At the meeting in the Catoctin Mountains 60 miles north of Washington, Vance is expected to present the two sides with new U.S. proposals for bridging the unresolved issues in the negotiations.

According to U.S. aides involved in planning the session, the tentative scenario calls for the three officials to discuss the proposals until Saturday or Sunday. Although no firm decisions have been made, there are some expectations that Carter will join the talks briefly on the weekend.

Then there will be a break while Dayan and Khalil report to their governments. Beyond that, the officials said, it is impossible now to predict whether they will return to Camp David for further talks with Vance or whether the three countries will discuss a new summit.

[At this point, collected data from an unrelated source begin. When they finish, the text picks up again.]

DFT results

[PBE+D3(BJ)] In6Se5S, nanosheet, uniaxial ε = +1% along the shortest lattice translation: conduction-band effective mass = 0.19 m₀
[DFT-PBE] Pb2HfSnO6 [I4/m]: conduction-band effective mass = 0.31 m₀
[GLLB-SC] W3S5Se, nanosheet, uniaxial ε = +0.75% along the shortest lattice translation: conduction-band effective mass = 0.30 m₀
[DFT-r2SCAN] trigonal ordered AlAs0.5Sb0.5 [P3m1]: conduction-band effective mass = 0.13 m₀
[DFT-PBE] monoclinic ordered Sc0.75In0.25N [C2/m], under biaxial strain of -0.8% in the (100) plane: conduction-band effective mass = 0.49 m₀
[DFT-PBE] Pb2HfZrO6 [Pmm2]: conduction-band effective mass = 0.33 m₀
[DFT-PBE] antifluorite Li2Te [Fm-3m], at 1 GPa: conduction-band effective mass = 0.35 m₀
[DFT-PBEsol] tetragonal ordered AlP0.5As0.5 [P-4m2]: conduction-band effective mass = 0.29 m₀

ZnBe3Se4 (P-43m), holes by HSE06 + SOC → Seebeck coefficient S at T = 600 K and doping concentration 1e+18 cm⁻³ 602 μV/K, Seebeck coefficient S at T = 600 K and doping concentration 1e+19 cm⁻³ 405 μV/K, Seebeck coefficient S at T = 600 K and doping concentration 1e+20 cm⁻³ 218 μV/K, Seebeck coefficient S at T = 600 K and doping concentration 1e+21 cm⁻³ 85 μV/K
ScSb3S6 (P21/m), electrons by r2SCAN + SOC (remark: The undoped crystal's own electrons and holes change the coefficient by 10 μV/K or more up to 10¹⁸ per cm³ at 900 K, and the second set's often at heavier doping and lower temperature too. Those values hang on the gap, and on giving electrons and holes the same relaxation time. r2SCAN usually makes a gap too narrow. HSE06 gives these bands a gap of 1.38 eV) → Seebeck coefficient S at T = 600 K and doping concentration 1e+18 cm⁻³ -575 μV/K, Seebeck coefficient S at T = 600 K and doping concentration 1e+19 cm⁻³ -377 μV/K, Seebeck coefficient S at T = 600 K and doping concentration 1e+20 cm⁻³ -183 μV/K, Seebeck coefficient S at T = 600 K and doping concentration 1e+21 cm⁻³ -44 μV/K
Calculated properties

At the DFT (PBE) level, PbGe3S2Se2 in Imm2, #44 shows a formation energy of -0.27 eV/atom.

According to DFT (PBE), Ru2CuP2I2 in F-43m, #216 has a formation energy of -0.18 eV/atom.

At the PBE+U level, MnAg6O5 in Cmcm, #63 shows a formation energy of -0.57 eV/atom.

According to DFT (PBEsol), CdGeAs4C2 in P-6m2 has a formation energy of 0.82 eV/atom.

According to DFT (PBE), TiHfPb2O6 in P4/mmm, #123 has a formation energy of -2.35 eV/atom.

According to SCAN, CoPt2Ni in R-3m (remark: doubtful: it includes the strain energy of another functional's geometry) has a formation energy of -0.16 eV/atom.

At the r2SCAN+rVV10 level, SnWS4 in P3m1, #156 shows a formation energy of -0.54 eV/atom.

According to PET-OMat-S (machine-learned potential), ZnGeTe2 in P4/mmm has a formation energy of -0.13 eV/atom.

At the AM05 level, NiBeO2 in P3m1, #156 shows a formation energy of -1.57 eV/atom.

According to SCAN, TiCoAl2 in P4/mmm (remark: doubtful: it includes the strain energy of another functional's geometry) has a formation energy of -0.54 eV/atom.

At the PET-OMat-S (machine-learned potential) level, Al2RhTi in R-3m, #166 shows a formation energy of -0.44 eV/atom.

According to PBE+U, Mn2K2Rb4O5 in P4_2/mnm, #136 has a formation energy of -1.49 eV/atom.

At the DFT (PBEsol) level, AgLi5Cl6 in P-3m1, #164 shows a formation energy of -1.63 eV/atom.

At the optB88-vdW level, LaScIr4 in F-43m shows a formation energy of -0.74 eV/atom.

According to optB86b-vdW, VGa2 in P6222 (remark: doubtful: it includes the strain energy of another functional's geometry) has a formation energy of -0.04 eV/atom.

At the SevenNet-l3i5 (machine-learned potential) level, B6N5P in P-6m2, #187 (remark: doubtful: it includes the strain energy of another functional's geometry) shows a formation energy of -0.48 eV/atom.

First-principles data

crystal  symmetry  system  method  remark  result
Ca<sub>2</sub>Mg<sub>3</sub>Rh  R-3m  -  r2SCAN  -  spectral width of the indefinite-permittivity range 0.00 eV; average interband ε₂ between 800 and 2500 nm 39
Ca4SnBi2  C2/m  -  r²SCAN+rVV10  -  imaginary part of the dielectric constant due to interband transitions at 3 eV 12; imaginary part of the dielectric constant due to interband transitions at 5 eV 6.0
RbMnOsO6  P312  -  r2SCAN  -  average QTAIM charge of Rb 0.92 e; average QTAIM charge of Mn 1.99 e; average QTAIM charge of Os 2.73 e; average QTAIM charge of O -0.94 e
Sr2Au4Sn3Sb  P-4m2  -  r2SCAN  -  spectral width of the indefinite-permittivity range 0.00 eV; average interband ε₂ between 800 and 2500 nm 36
Ag<sub>2</sub>BiF<sub>6</sub>  C2/m  -  r2SCAN  elastically unstable  volumetric mass density 5.99 g/cm3
RbLiTeS<sub>3</sub>  Cmcm  -  r²SCAN+rVV10  -  c-axis electron effective mass 0.052 m0; electron m* (∥ a) 1.5 m0
NbMnAl  Imma  -  r2SCAN  -  N_4d(E<sub>F</sub>) of Nb in states/(eV·Nb atom) 0.39; N_3d(E<sub>F</sub>) of Mn in states/(eV·Mn atom) 0.38; N_3p(E<sub>F</sub>) of Al in states/(eV·Al atom) 0.11
SrAu<sub>4</sub>In  F-43m  -  r2SCAN  -  unscreened Drude plasma energy 4.80 eV; lowest plasmon excitation energy 9.25 eV; plasmonic quality factor −ε<sub>1</sub>/ε<sub>2</sub> at 633 nm 0.66; solar absorptance at zero transmittance 36 %; luminous transmittance T<sub>lum</sub> for a 10 nm thin film 31 %; average interband ε₂ between 800 and 2500 nm 34
VMnRuRh  F-43m  -  r2SCAN  -  reflectance at 450 nm 64 %; reflectance at 550 nm 65 %; reflectance at 633 nm 66 %; reflectance at 650 nm 66 %
YCdCr2O8  I-4m2  -  r²SCAN+U  -  volume 13.1 Å³ per atom
C<sub>2</sub>H<sub>2</sub>Cl<sub>2</sub>Cu<sub>2</sub>N<sub>3</sub>  Pnna  -  r²SCAN+rVV10  -  μ_0M_s 0.082 T
Au<sub>5</sub>ZnGa  Cmcm  -  r2SCAN  -  real part ε<sub>1</sub> of the complex permittivity for 633 nm light -14; optical dielectric constant (imaginary part, 633 nm) 17
Ni<sub>5</sub>SnS<sub>2</sub>  I4/mmm  Mössbauer hyperfine parameters of 119Sn  r²SCAN+rVV10  -  Sn isomer shift relative to CaSnO<sub>3</sub> or SnO<sub>2</sub> 1.37 mm/s; nuclear quadrupole splitting of Sn -0.07 mm/s; principal EFG component V<sub>zz</sub> at the Sn site 0.87 ×10²¹ V/m²; asymmetry parameter η of the Sn EFG tensor 0.00
Ca<sub>4</sub>IrGa<sub>3</sub>  Pmm2  -  r2SCAN  -  L* (CIELAB colour) 77; colour parameter a* -2; color parameter b* 7; CIELAB chroma C* 7
MnTiTe<sub>4</sub>  P2/m  -  r²SCAN+rVV10  -  μ_0M_s 0.23 T; spin polarization ratio at the Fermi level 62 %
Ir<sub>3</sub>InB<sub>2</sub>  Pmma  -  r2SCAN  -  volumetric mass density 15.4 g/cm3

Simulation summary

* RuNi2Cu3 (space group Pm): r2SCAN meta-GGA theoretical band gap 0.0 eV
* monoclinic Cs2Rb2AuBr2Cl (space group P2/m, monoclinic): vdW-DF3-opt2 theoretical band gap 3.3 eV
* hexagonal UPdSn (space group P63/mmc, hexagonal): optB86b-vdW theoretical band gap 0.0 eV [experiment: band gap = 0 eV (CaIn2 type, a metal, no gap)]
* MgLu2HfO6 (space group R3): WC theoretical band gap 4.5 eV
* hexagonal mercuric oxide (space group P63mc, hexagonal): HSE06+D3(BJ) theoretical band gap 0.0 eV [experiment: HgO (Pnma): band gap = 2.21 eV (300 K)]
* Ta5Al (space group Cmmm), +1.5% uniaxial strain along [010]: DFT-LDA theoretical band gap 0.0 eV
* orthorhombic strontium stannate (space group Imma, orthorhombic): GW (G₀W₀@PBEsol) theoretical band gap 3.4 eV [experiment: SrSnO3 (perovskite, Pnma): optical gap = 4.06 eV]
* trigonal Hf3Ti3CN2 (space group P31m, trigonal): HSE06 hybrid DFT theoretical band gap 0.0 eV
* Al4N2AsSb (space group Pmm2), -2% biaxial strain in the (100) plane: HSE06 hybrid DFT theoretical band gap 0.0 eV
* TlAlPo2 (space group I4/mcm), +1.5% biaxial strain in the (001) plane: r2SCAN meta-GGA theoretical band gap 0.6 eV
* zinc-blende PbTe (space group F-43m): HSE06 hybrid DFT theoretical band gap 0.9 eV [experiment: PbTe (rock salt, Fm-3m): band gap = 0.31 eV (300 K)]
* WCo2Al (space group Fm-3m): HSE06 hybrid DFT theoretical band gap 0.0 eV
* tetragonal AuZn8 (space group I4/mmm, tetragonal): r2SCAN meta-GGA theoretical band gap 0.0 eV
* tetragonal ordered Cd0.5Zn0.5Se0.25Te0.75 (space group P-4m2, tetragonal): mBJ theoretical band gap 1.9 eV
* Mn3Ge (space group P63/mmc), +2.4% uniaxial strain along [1-100]: r2SCAN meta-GGA theoretical band gap 0.0 eV [experiment: unstrained Mn3Ge (phase not stated): band gap = 0 eV (a metal, no gap)]
* orthorhombic RuPd3Ir2Si3 (space group Imm2, orthorhombic): HSE12s+SOC theoretical band gap 0.0 eV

DFT results

| Crystal | Functional | Remark | Result |
|---|---|---|---|
| non-crystalline Si$_{0.67}$Zr$_{0.18}$Al$_{0.15}$O$_{1.925}$ | r2SCAN+rVV10 | a learned potential made the glass | specific heat capacity in the harmonic approximation at 500 K 0.840 J/g·K; specific heat capacity in the harmonic approximation at 600 K 0.890 J/g·K |
| non-crystalline Si$_{0.57}$Al$_{0.26}$Zr$_{0.11}$B$_{0.06}$O$_{x}$N$_{y}$ (N/(N+O) = 0.45) | r2SCAN+rVV10 | a learned potential made the glass | specific heat capacity in the harmonic approximation at 500 K 0.881 J/g·K; specific heat capacity in the harmonic approximation at 600 K 0.938 J/g·K |
| a-Ni$_{22}$Zr$_{78}$ | r²SCAN | a learned potential made the glass | specific heat capacity in the harmonic approximation at 100 K 0.215 J/g·K; specific heat capacity in the harmonic approximation at 150 K 0.255 J/g·K; specific heat capacity in the harmonic approximation at 200 K 0.272 J/g·K; specific heat capacity in the harmonic approximation at 250 K 0.280 J/g·K; specific heat capacity in the harmonic approximation at room temperature 0.285 J/g·K; specific heat capacity in the harmonic approximation at 400 K 0.290 J/g·K |
| amorphous Fe55B25Co20 | r²SCAN | a learned potential made the glass | specific heat capacity in the harmonic approximation at 100 K 0.230 J/g·K; specific heat capacity in the harmonic approximation at 150 K 0.331 J/g·K; specific heat capacity in the harmonic approximation at 200 K 0.393 J/g·K; specific heat capacity in the harmonic approximation at 250 K 0.434 J/g·K; specific heat capacity in the harmonic approximation at room temperature 0.462 J/g·K; specific heat capacity in the harmonic approximation at 400 K 0.494 J/g·K |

DFT results

When B2 LuMg (Pm-3m) is calculated with vdW-DF-cx, the density of states within about 0.2 eV of the Fermi level is 1.120 states/eV per atom, the mean Fermi velocity is 3.590 10⁵ m/s, the shear modulus (Hill average) is 23.89 GPa, the Young's modulus (Hill average) is 61.26 GPa, the elastic constant C11 is 55.94 GPa and the elastic constant C12 is 42.30 GPa. We ran PBEsol on Co2Ge4NiPd (Pm) and found that its density of states within about 0.2 eV of the Fermi level is 0.415 states/eV per atom. We ran PBE+D3(BJ) on HfS3Se3Zr (Pm) and found that its formation energy is -1.21 eV/atom. When an ultrathin sheet of CrTe2 (+1.6% uniaxial strain along the shortest lattice vector, other dimensions fixed) is calculated with PBEsol, the mean distance to the nearest neighbour is 2.657 Å, the height between the outermost atoms is 3.267 Å, the shortest distance from Te to its first shell of neighbours is 2.657 Å and the longest distance from Te to its first shell of neighbours is 2.666 Å. When Cu2MnSnTe4 (I-42m) is calculated with r²SCAN, the density of states within about 0.2 eV of the Fermi level is 0.078 states/eV per atom, the spin polarisation near the Fermi level is -1.25 % and the largest spin moment on one atom is 4.332 μB. We ran PBE+D3(BJ) on trigonal Te (P3121) (+1% uniaxial deformation along [1-100]) and found that its mean transverse strain is -0.273 %. When HfZrO4 (I41md) is calculated with PBEsol, the volume is 12.5 Å³/atom. When GeNi8Si7 (Cm) is calculated with WC (remark: doubtful: it includes the strain energy of another functional's geometry), the formation energy is -0.53 eV/atom. We ran EAM (force field) on Co2Ni2Pd (R-3m) and found that its volume is 12.0 Å³/atom. We ran revPBE on CdCrO2 (P21/m) and found that its net magnetic moment is 0.89 μB/atom. We ran GFN1-xTB (tight binding) on hcp Pd (P63/mmc) ((10-10) in-plane biaxial strain of +2%) and found that its energy relative to the unstrained cell is 1.795 meV/atom and its mean in-plane stress, positive in tension is 2.492 GPa. As measured, SiC (P3m1) has a volume of 10.33 Å³/atom (diffraction). When SiC (R3m) is calculated with GFN1-xTB (tight binding), the volume is 11.5 Å³/atom. In experiments on PbTe (Fm-3m), the smallest direct gap is 0.32 eV (rocksalt, 300 K). When altaite (PbTe) is calculated with PBE, the calculated smallest direct gap is 0.714 eV. We ran MACE-MPA-0 (machine-learned potential) on EuH2 (P42/mnm) and found that its energy relative to the Pnma structure is 188.6 meV/atom. When Br6CaRb2Sr (P21/c) is calculated with SevenNet-0 (machine-learned potential), the shear modulus (Hill average) is 6.63 GPa and the Young's modulus (Hill average) is 17.46 GPa. We ran r²SCAN on ZrTi2N3 (I4/mmm) (+1% biaxial strain in the (001) plane) and found that its calculated band gap is 0.00 eV.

Computed values

Al5PSb4 [R3m] by DFT-PBEsol (remark: doubtful: the gap is so narrow that the bands may be inverted) => hole effective mass m_h* harmonically averaged over directions 0.192 m0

[PET-OMAD-S (machine-learned potential)] Si₂CGe in No. 115, -1% equibiaxial strain in (001): average volume per atom = 14.8 Å3/atom
[DFT (LDA)] Cs₂Te₃ in No. 36: direction-averaged hole mass m_h (harmonic mean) = 0.551 m_e
[DFT-PBEsol] WMoS₂Se₂, two-dimensional (2D) nanosheet, +1.5% in-plane biaxial strain: calculated minimum direct band gap = 1.461 eV
[PET-OMAD-S (machine-learned potential)] ZnCdV2O7 in C2/m, C2 order with 67% unlike pairs: average volume per atom = 12.9 Å3/atom
[PET-OMAD-S (machine-learned potential)] CdBe₂Ge₂ in No. 129 (remark: without LO-TO splitting): top zone-centre optical mode = 535 cm-1
[DFT-PBE] SnPtSe₄, two-dimensional (2D) nanosheet: electron affinity χ = 4.58 eV
[DFT-PBEsol] RuIn₂ in No. 70: minimum optical phonon frequency ω_min at the Γ point (imaginary modes negative) = 42.27 cm-1
[r2SCAN+rVV10] ZrGeO₄ in No. 119: minimum optical phonon frequency ω_min at the Γ point (imaginary modes negative) = 165.2 cm-1
[DFT-PBEsol] RhNi₂Fe₃ in No. 156: average volume per atom = 11.6 Å3/atom
[rSCAN] Ga₂PAs in No. 156, +0.8% equibiaxial strain in (0001): calculated energy gap = 1.17 eV [lab value: unstrained GaP0.5As0.5 (alloy, F-43m): band gap = 2.05 eV]
[PET-OMat-S (machine-learned potential)] TaNbN₂ in No. 156, external pressure of 10 GPa: average volume per atom = 12.8 Å3/atom
[DFT (LDA)] Mg₄SeTe₃ in No. 156, -0.5% equibiaxial strain in (0001): total (electronic + ionic) dielectric constant = 7.8
[PBE+D3(BJ)] Zn₂AsBr in No. 3, -1.6% equibiaxial strain in (001): average volume per atom = 22.2 Å3/atom
[DFT-PBEsol] LaCuS2 in P21/c, +1% uniaxial strain along [010]: average electron effective mass = 0.46 m_e
[DFT (LDA)] Mn₆RuPd in No. 187 (remark: doubtful: it includes the strain energy of another functional's geometry): E_f = -0.02 eV/atom
[MACE-MPA-0 (machine-learned potential)] HgGaS₂Cl in No. 10: minimum optical phonon frequency ω_min at the Γ point (imaginary modes negative) = -65.89 cm-1
[GFN1-xTB (tight binding)] TiS in No. 187, uniaxially strained by +2% along [0001]: average volume per atom = 15.7 Å3/atom [lab value: unstrained TiS (R-3m): volume = 14.86 Å³/atom (diffraction)]
[DFT-PBEsol] Ge₂In₂S₅, two-dimensional (2D) nanosheet: calculated minimum direct band gap = 0.920 eV
[DFT-PBE] GeSc2Te4 in I-4m2, at 4 GPa: average volume per atom = 27.5 Å3/atom
[DFT (r2SCAN)] TaSi in No. 65: volumetric mass density = 11.14 g/cm³, avg. NN distance r_NN = 2.585 Å, lattice parameter a = 3.551 Å, lattice parameter b = 4.672 Å, c lattice constant = 3.757 Å, mean distance d_avg of the 12 nearest atoms from the Ta site = 2.839 Å
[HSE06@PBE] HfPt₂SSe₅, two-dimensional (2D) nanosheet, +2% uniaxial strain along the shortest lattice vector: calculated minimum direct band gap = 1.841 eV
[PET-OMat-S (machine-learned potential)] InGaAlP₃ in No. 25: Debye temperature from elastic wave velocities = 387.4 K
[DFT (r2SCAN)] HfSiO₄ in No. 3: average volume per atom = 15.3 Å3/atom [lab value: HfSiO4 (I41/amd): volume = 10.73 Å³/atom (diffraction)]
[LAK] LaBiTi2O6 in P4/mmm, at 12 GPa: mean density of states in a window of roughly ±0.2 eV centred on E_F = 0.596 states/eV per atom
We ran PBEsol on Mo self-diffusion along the Σ3 (111)[1-10] symmetric tilt grain boundary in bcc Mo (remark: the same calculation in r2SCAN missed its lab check) and found that its Mo vacancy migration energy along [1-10] is 0.66 eV, its Mo vacancy migration energy along [11-2] is 0.66 eV, its molybdenum self-interstitial migration barrier, [1-10] direction is 1.30 eV and its molybdenum self-interstitial migration barrier, [11-2] direction is 1.30 eV.
We ran PBEsol on Mo self-diffusion along the coincidence interface of Mo(110) with Ru(0001) (matched at 15:16 surface cells, rotated by 24.7°, Ru strained by 3% and 0.9%) (remark: the same calculation in r2SCAN missed its lab check; an idealized interface) and found that its Mo vacancy migration energy along [-111] is 1.20 eV and its Mo vacancy migration energy along [1-12] is 1.20 eV.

Within DFT-HSE06, rhombohedral Zn3In2Te6 (space group No. 146) is found to have a volume of 32 Å³ per atom.
Experiment gives NaInS2 (R-3m) a volume of 20.76 Å³/atom (diffraction). Within DFT-r2SCAN, rhombohedral NaInS2 (space group No. 166) is found to have a volume of 21 Å³ per atom.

We ran r²SCAN on a Ga atom (bonded to 5 O; to 4 O without the defect; 2.32 Å from the defect) at interstitial H (charge +1; as a hydroxyl; nearest metals Ga at 2.3 Å, Zn at 2.6 Å, In at 2.8 Å, In at 2.9 Å and In at 3.0 Å) in am-InGaZnO$_4$ (remark: such values missed their lab check; a learned potential made the glass; includes a lasting rearrangement of the glass) and found that its ⁷¹Ga quadrupolar coupling constant C_Q is -17.1 MHz and its η$_Q$ is 0.41.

DFT-PBEsol gives PbSi<sub>3</sub> in P3m1, no. 156 (at the lattice parameters of SnSi<sub>3</sub>) a N(E) within ~0.2 eV of E<sub>F</sub> of 0.211 states/eV per atom and an avg. Fermi velocity v<sub>F</sub> of 4.128 10⁵ m/s.
PET-MAD-S 1.6 (machine-learned potential) gives Be4ZrTi in Immm (+0.5% biaxial strain in the (001) plane) (remark: without LO-TO splitting) a highest-frequency Γ mode without LO–TO splitting of 608 cm^-1.
DFT-PBEsol gives MgCr<sub>2</sub>SnO<sub>6</sub> in R3, no. 146 a lowest q = 0 optical phonon frequency ν<sub>opt</sub> (minus sign if imaginary) of 189.1 cm^-1.
DFT-r2SCAN gives LuRu<sub>3</sub>B<sub>2</sub> in P6/mmm, no. 191 a N(E) within ~0.2 eV of E<sub>F</sub> of 0.596 states/eV per atom, a Drude plasma energy ħω_p averaged over directions of 4.551 eV, a Drude plasma frequency for light polarized in the basal plane of 3.888 eV, an intraband plasma frequency ω<sub>p</sub> (E ∥ c) of 5.648 eV, a directionally averaged resistivity–mean free path product of 10.96 10⁻¹⁶ Ω m² and a ρλ perpendicular to the c-axis of 12.92 10⁻¹⁶ Ω m².
Measurements on unstrained GaS (P63/mmc) find an electron mobility of 12 cm²/(V s) (Hall mobility) and a hole mobility of 80 cm²/(V s) (295 K). PBEsol on HSE06 bands + spin-orbit coupling gives GaS in R-3m, no. 166 (sheared by +3.38% between the [1-100] and [0001] axes) (remark: doubtful) an electron mobility (directional average, 300 K) of 77.45 cm²/Vs and a 300 K hole mobility μ<sub>p</sub>, avg. over crystal directions of 68.18 cm²/Vs.
Measurements on TaSe2 (R3m) find a band gap of 0 eV (a metal, no gap). HISS gives 3R-TaSe<sub>2</sub> a theoretical band-gap energy of 0.00 eV.
r2SCAN+rVV10 predicts that HfRh<sub>2</sub>Ni in P4/mmm, no. 123 has a N(E) within ~0.2 eV of E<sub>F</sub> of 0.934 states/eV per atom and an avg. Fermi velocity v<sub>F</sub> of 3.393 10⁵ m/s.
PBEsol+DMFT gives MgHfPd<sub>2</sub> in Cmmm, no. 65 a maximum dynamically screened moment of a d shell in the paramagnetic state of 0.015 μ_B, a largest instantaneous d-shell moment m<sub>inst</sub> of 0.705 μ_B and a quasiparticle mass enhancement of 1.008.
Cr5B3 (space group I4/mcm)
functional: r2SCAN meta-GGA
density: 6.73 g/cm³
energy above competing phases: 39 meV/atom
cohesive energy: 4.78 eV/atom
states at Fermi level: 0.70 per eV per atom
CuAl2-type FeGe2, dilute limit of Hg doping by r²SCAN -> enthalpy of solution of Hg 1.15 eV, enthalpy of dissolution per Hg atom at saturation 1.15 eV, volume change per Hg solute atom 8.6 Å^3
TaRu3 intermetallic (Pm-3m), dilute limit of Hg doping by r²SCAN -> enthalpy of solution of Hg 0.77 eV, enthalpy of dissolution per Hg atom at saturation 0.77 eV, volume change per Hg solute atom 4.9 Å^3
ordered Zr0.5Ti0.5N (R-3m), dilute limit of Hg doping by r²SCAN -> enthalpy of solution of Hg 4.14 eV, enthalpy of dissolution per Hg atom at saturation 4.14 eV, volume change per Hg solute atom 3.6 Å^3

The main sticking point in the negotiations has involved Egypt's insistence that the peace treaty be accompanied by a timetable and target date for completing separate negotiations on establishing autonomy for the Palestinian inhabitants of the Israeli-occupied West Bank and Gaza Strip.

Sadat wants this so-called "linkage" to protect himself against charges in the Arab world that he is ignoring the interests of the Palestinians in order to achieve a separate peace with Israel. The Israelis, while saying they are willing to negotiate the autonomy issue as soon as a peace treaty is achieved, so far have refused to accept a timetable or a target date.

There also are major unresolved disputes over sections of the draft treaty text dealing with provisions for reopening the peace agreement to revision in the future and with the treaty's relationship to other Egyptian pacts.

A proposed U.S. draft, accepted by Israel, states that the treaty takes precedence over all other treaty obligations of Egypt and Israel. However, because of concern about his Arab world relations, Sadat has refused to accept language explicitly giving the peace treaty priority over his mutual defense pacts with other Arab states that might come into conflict with Israel.